In yesterday's Budget Statement it was announced foreigners, who could previously only own 40 per cent of a business, would now be able to own up to 60 per cent.
Mr Burt, the Premier and Minister of Finance, said the move would help end a “vestige of our oligarchic past”, and allow Bermudian entrepreneurs to access capital if turned down by banks.
He said: “I recognise that this proposal will face opposition from both sides of the political spectrum.
“There will be those who want to protect their existing interests, and there will be those who feel that allowing entrepreneurs access to foreign capital enabling them to compete is not consistent with putting Bermudians first.

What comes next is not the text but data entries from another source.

HSE run on LaNdIn2O2 [Imma] (remark: doubtful: it includes the strain energy of another functional's geometry) finished: energy of mixing from LaInO and NdInO in the P4/nmm structure = -81.96 meV/atom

[r²SCAN] cubic Al15 Ga1 Pd16 [Fm-3m, no. 225]: N(E) within ~0.4 eV of EF = 0.322 states/eV per atom
[r2SCAN+D3(BJ)] orthorhombic Mo1 Se8 Ta1 W2 [Pmm2, no. 25]: N(E) within ~0.4 eV of EF = 0.255 states/eV per atom, energy of mixing ΔE_mix (reference states: TaW3Se8 and TaMo3Se8, both in space group Pmm2) = -1.012 meV atom⁻¹
[r2SCAN+SOC] TaRu6Al5 [Cmmm], neutral Ru vacancy (next to 6 Al, 6 Ru and 2 Ta), 36-atom cell: N(E) within ~0.4 eV of EF = 0.592 states/eV per atom
[MS1] tetragonal Ir3 La2 Si4 Ta1 [P-4m2, no. 115], W at the Ta position (W(Ta)), sublattice concentration 1/4: N(E) within ~0.4 eV of EF = 0.594 states/eV per atom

clean TiN(100) versus NH2/NH-terminated amorphous Si3N4 (4.3 and 4.3 nm⁻², respectively), initial uptake of bis(cyclopentadienyl)ruthenium after the inhibitor ethanol (100 Pa; a layer with a one-molecule gap in each cell wherever it stays), gas-phase precursor at a pressure of 10 Pa by transition-state theory on rev-vdW-DF2//r²SCAN+rVV10 (no better than guessing on published processes) (remark: this method missed its lab check on sticking probabilities; first steps on ideal surfaces, not a film's selectivity; one patch of a glass that a learned potential made; the limits are for a further step that takes 1 s or no time; the slab has a lower form; this approach missed its lab check on selectivity; uptake on Si3N4 is rough; uptake on TiN(100) may be too low) → lower limit of log10 of the uptake rate on TiN(100) over that on Si3N4 (150 °C) -13.0, lower limit of log10 of the uptake rate on TiN(100) over that on Si3N4 (250 °C) -12.7, lower limit of log10 of the uptake rate on TiN(100) over that on Si3N4 (350 °C) -12.5, upper limit of log10 of the uptake rate on TiN(100) over that on Si3N4 (150 °C) -1.1, upper limit of log10 of the uptake rate on TiN(100) over that on Si3N4 (250 °C) -0.7, upper limit of log10 of the uptake rate on TiN(100) over that on Si3N4 (350 °C) -0.5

“However, I want to assure the people of Bermuda that the Government will consult and strike the right balance to ensure that the revision of this rule has the intended consequence of providing more opportunities for Bermudians to become wealth-generating owners and not just employees.”
Mr Burt had signalled the plan as a method of stimulating growth last month, when he described the 60:40 rule as a “sacred cow” that may need to be touched.
Yesterday, he explained that the origins of policy bear witness to the history of Bermuda and its systemic inequalities.
He said: “The rule is the ultimate in protectionism, which runs counter to the claim of Bermudian entrepreneurship.
“If wealth is concentrated in a few hands, and those hands will never invest in anything that competes with their vested interests, a true entrepreneur is confronted with a policy that essentially tells him or her, ‘We've got ours; good luck getting yours.'
“In 2018, this vestige of our oligarchic past must be ended. We need more economic activity in Bermuda, and that means we must welcome investment from nontraditional quarters and not shy away from the competition it may create.
“In the truly competitive marketplace, the consumer will always be the winner, as all Bermudians want and seek lower prices for goods and services.”
Mr Burt noted Bermudians would prefer to own 40 per cent of a million-dollar business than 100 per cent of a $50,000 business.
He said: “For too long, the majority of Bermudians have been spectators of the creation of wealth in this country.
“This government is determined to create the conditions and opportunities that usher the left-behind from the stands and sidelines to the playing field.
“Bermudian entrepreneurs should not have to rely on their inheritance or banks that often refuse to lend to fund their ambitions.”